Been Kim emphasizes that there is a significant discrepancy between what machines truly know and what humans perceive them to know. This gap arises because machines operate in different representational spaces, possess different values, and have distinct experiences of the world compared to humans.
Example: AlphaGo's "Move 37" in the 2016 match against Lee Sedol, a move that stunned Go commentators and players because it was not something a human would conceptualize. Been Kim's dream is to learn new insights from machines by understanding such "superhuman" concepts.
Been Kim's research highlights that widely used interpretability tools like saliency maps, SHAP, and Integrated Gradients (IG) often fail to provide reliable insights into model behavior.
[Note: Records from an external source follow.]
Formula & Symmetry & Theory & net magnetization [Bohr magnetons per atom] & experiment \\
\hline
inverse Heusler GaCoFe$_{2}$ & - & r²SCAN & 1.60 & GaCoFe2 (L2_1, Fm-3m): saturation moment per atom = 1.27 μB \\
Pt$_{5}$Rh & C2/m, monoclinic & r²SCAN & 0.48 & - \\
Calculated properties

At the PBEsol level, Ge3SSe2 in I4/mmm shows a cell parameter a of 3.886 Å, a c lattice constant of 16.46 Å, a mass per unit volume of 5.449 g cm⁻³ and a mean distance to the closest neighbouring atom of 2.703 Å. In the lab, Rb2TeCl6 (Fm-3m) shows an optical gap of 2.38 eV (300 K, diffuse reflectance). At the PBE0@PBE level, vacancy-ordered double perovskite rubidium hexachlorotellurate shows a theoretical bandgap energy of 4.11 eV. According to PBE, Co2PCl in P3m1 has a magnetic moment per atom of 0.49 μB/atom. According to r2SCAN, cubic perovskite KZnF3 in Pm-3m has a theoretical minimum direct band gap of 6.608 eV.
Crystal & Space group & Case & Theory & Calculated direct gap E_g,dir [eV] & experiment \\
\hline
SrCuSF & P4/nmm & - & SG4 & 1.404 & band gap 3.1 eV \\
FrTl2Cl3 & #139 & (100)-oriented surface, film thickness 9.4 Å & N12-SX & 4.410 & - \\
BeZnS2 & #8 & (010)-oriented surface, film thickness 5.4 Å & HISS & 3.987 & - \\
Ga2STe2 & #44 & (100)-oriented surface, film thickness 8.2 Å & HSEsol+SOC & 2.290 & - \\
BaCuBi & #109 & (110)-oriented surface, film thickness 10.0 Å & HSE & 0.786 & - \\
magnesium iodide & #156 & sheet, 4-layer & evGW0@r2SCAN & 6.258 & - \\
La2LuScO6 & #187 & (11-20)-oriented surface, film thickness 7.5 Å & HISS & 4.850 & - \\
ZrGe2O6 & #162 & - & DFT-LDA & 3.671 & - \\
MgHg2ZnS4 & #160 & (11-20)-oriented surface, film thickness 10.1 Å & HISS & 2.710 & - \\
Hg2Zn3Se4Te & #160 & (010)-oriented surface, film thickness 4.2 Å & HSE03 & 2.314 & - \\
Na3Sr3Sb2Bi & #189 & (10-10)-oriented surface, film thickness 21.3 Å & HSEsol+SOC & 0.630 & - \\
Ag2TeCl6 & R-3 & sheet, 1 layer & PBEsol+D3(BJ) & 2.064 & - \\
BaPdS2 & - & (110) film, thickness ≈ 11 Å, Ca substituted for the outermost Ba & HSEsol & 1.616 & - \\
Mg2Zn3Te5 & #119 & (100)-oriented surface, film thickness 6.6 Å & HSE & 2.551 & - \\
CaAs2 & #62 & (010)-oriented surface, film thickness 7.6 Å & HSE & 1.450 & - \\
NaAgF2 & R-3m & - & HISS+SOC & 5.940 & - \\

Calculated properties

1. gaseous BH3(AsH3)⁺, doublet, cation of: (arsine)trihydridoboron: ωB97X-D3(BJ) largest H-B-H angle 119 degrees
Simulation summary

crystal	space group	system	functional	remark	result
germanium(II) sulfide	-	free-standing 2D crystal, +1.2% biaxial strain in its plane	DFT-PBE	doubtful: it relaxed to a cell whose proportions differ from the given one's by over 8%	hole mass (harmonic mean over directions) 0.853 m_e; energy relative to the unstrained cell 1.147 meV/atom; mean in-plane stress, positive in tension 0.529 N/m
orthorhombic W3Cr5	No. 35	-	DFT (LDA)	-	density of states within about 0.2 eV of the Fermi level 0.734 states/eV per atom
trigonal W4S5Se3	No. 156	-	PBE+D3(BJ)	-	theoretical smallest direct gap 0.918 eV
cubic RuCuAl	No. 216	+3% biaxial strain in the (111) plane	DFT-PBE	-	energy relative to the unstrained cell 6.334 meV/atom; mean in-plane stress, positive in tension 2.159 GPa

formula & case & functional & remark & energy change on co-adsorbing the two unreacted molecules (negative means bound) [eV] & E(separated products) − E(separated reactants) [eV] & reaction energy ΔE$_{r}$ (free reactants to adsorbed products, desorption excluded) [eV] & desorption energy of the gas-phase product [eV] \\
\hline
SiO$_{2}$(101) surface in the α-cristobalite phase with a silanol number of 4.9 OH/nm² (single silanols) & etch step (*O)2HfF2 + HF(g) + H2O(g) → (*O)HfF3 + *OH + H2O(g) (HF breaking the Hf-O back bond, with H2O as the proton's relay; once the site has reacted with 1 HF; Hf in place of the reacting Si atom; the site also has a dative bond to *OH), 1.63 nm² slab model & RPBE//r2SCAN+rVV10 & not checked against measurements & -0.67 & -0.14 & -0.36 & 0.22 \\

First-principles data

crystal; case; functional; remark; highest harmonic wavenumber of the defect's atoms, with the host held [cm-1]; Bader charge of that N [e]
single N-for-O substitution in an amorphous InGaZnO4 model obtained by cooling at 270 K ps⁻¹; charge -1, as a nitride ion, with N bonded to Zn at 1.95 Å, Zn at 1.98 Å, Ga at 1.98 Å, In at 2.10 Å; r²SCAN; a learned potential made the glass; 681; -1.54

rhombohedral TaGe2Sb(11-20) (R3m), film thickness 3.7 Å by r²SCAN (remark: doubtful: it includes the strain energy of another functional's geometry) => γ_surf 0.73 J/m2
1T-PtSe2 (P-3m1), neutral Pt vacancy, under -1.5% of biaxial strain in the (0001) plane, 27-atom cell, Pt-rich by MACE-MPA-0 (machine-learned potential) (remark: doubtful: it includes the strain energy of another functional's geometry) => defect formation energy 1.61 eV
monoclinic ZrO2(001) (P21/c), film thickness 8.0 Å by DFT-LDA => ionization potential 7.47 eV
MoSiC2 (P-4m2) by GGA-PBEsol => compression modulus 217 GPa
orthorhombic AuCuSn8(100) (C222), film thickness 6.7 Å by MACE-MPA-0 (machine-learned potential) => γ_surf 0.39 J/m2
rhombohedral In2NAs (R3m) by PET-OMAD-S (machine-learned potential) => enthalpy of formation 0.12 eV atom⁻¹
K2PtCl4 (P4/mmm), Pd substituting for Pt, 1 in 4 by r²SCAN+D3(BJ)-ATM => calculated max. energy gap near EF 1.682 eV, calculated energy separation between the highest filled and lowest empty states 1.682 eV
trigonal ZrSnSe4 (P-3m1), neutral Se vacancy (site 2 of 4), supercell size: 36 atoms by PBE+D3(BJ) (remark: doubtful: the moment doesn't fit the electron count, so bands are partly filled on this k-mesh) => net spin magnetisation per cell 0.996 μ_B, maximum local spin moment 0.191 μ_B
hexagonal close-packed Ru by r²SCAN => density of electronic states g(E) within roughly 0.2 eV on either side of the Fermi level 0.779 states/eV per atom, mean magnitude of the group velocity on the Fermi surface 6.713 10⁵ m/s
CaCo2As2 (I4/mmm), neutral Co vacancy, 25-atom cell by GGA-PBE => average outward movement of the atoms coordinating the defect site -0.136 Å, greatest distance moved by any host atom 0.138 Å
rhombohedral PtCuAl4(11-20) (R-3m), film thickness 8.2 Å by GGA-PBEsol => γ_surf 1.49 J/m2
trigonal WMoS4 (P-3m1), Cl-for-S substitution (site 1 of 4), 12.5% Cl substitution by TPSS => calculated energy separation between the highest filled and lowest empty states 0.000 eV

Simulation summary

[DFT (PBE)] ordered Sc₃Ga₀.₅Al₀.₅C (P4/mmm) (remark: doubtful): D(E) averaged from about 0.2 eV below to about 0.2 eV above EF = 0.176 states/eV per atom
[WC] ScNbO4 (P-4m2) (remark: doubtful): conduction-band effective mass = 0.62 m₀
[DFT (PBE)] ZrAsBr, free-standing 2D crystal: calculated E_gap = 1.6 eV
[DFT (PBEsol)] ordered MgS₀.₂₅Se₀.₂₅Te₀.₅ (P4̄2m): calculated E_gap = 1.7 eV
[PET-OMAD-S (machine-learned potential)] PtCu₅ (C2/m), uniaxial strain ∥ [001]: +1%: E(ε) − E(0) = 0.439 meV/atom, uniaxial stress (tension positive) = 1.168 GPa
[DFT (PBEsol)] zinc-blende aluminum arsenide, +2.25% biaxial strain parallel to (001) (remark: without LO-TO splitting): highest optical phonon frequency at Γ = 345 1/cm [lab value: unstrained AlAs (zinc blende, F-43m): highest zone-centre phonon 363 cm⁻¹ (Raman)]
[optB86b-vdW] zinc germanium nitride (P6̄m2) (remark: doubtful): electronic density of states at the Fermi level N(EF) = 0.419 states/eV per atom
[DFT (PBE)] TaNb2CN2 (C2/m), at 8 GPa: unit-cell parameter a = 16.26 angstrom, lattice constant b = 3.109 angstrom, c = 5.375 angstrom, density = 10.53 g cm⁻³, nearest-neighbor distance averaged over all atoms = 2.190 angstrom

Calculated properties

r2SCAN+rVV10 with HSE06 band edges predicts that a film of TiB<sub>2</sub>(0001) [P6/mmm] on ZnSiAs<sub>2</sub>(110) [I-42d] (remark: this method failed a lab check: a barrier's change between two metals on one substrate) has an electron barrier of 0.82 eV and a hole barrier of 0.87 eV.
r2SCAN+rVV10 with HSE06 band edges predicts that a film of LiPb(01-12) [R-3m] on As<sub>2</sub>Se<sub>3</sub>(010) [P2<sub>1</sub>/c] (remark: this method failed a lab check: a barrier's change between two metals on one substrate) has an electron barrier of 0.83 eV and a hole barrier of 1.13 eV.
Simulation summary

Task: estimate the DFT-PBEsol result for trigonal Al$_3$PBi$_2$ in No. 156 (remark: metallic, and in good metals electrons carry most of the heat; the lattice part leaves out scattering by electrons, so may be too high).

Example: Her team discovered that saliency maps for trained and untrained neural networks could be qualitatively and quantitatively indistinguishable, meaning random predictions yielded the same explanations as meaningful ones. Further work showed these methods could not reliably detect model errors or spurious correlations. They theoretically proved that these methods, when used for hypothesis testing about feature importance, perform no better than random guessing.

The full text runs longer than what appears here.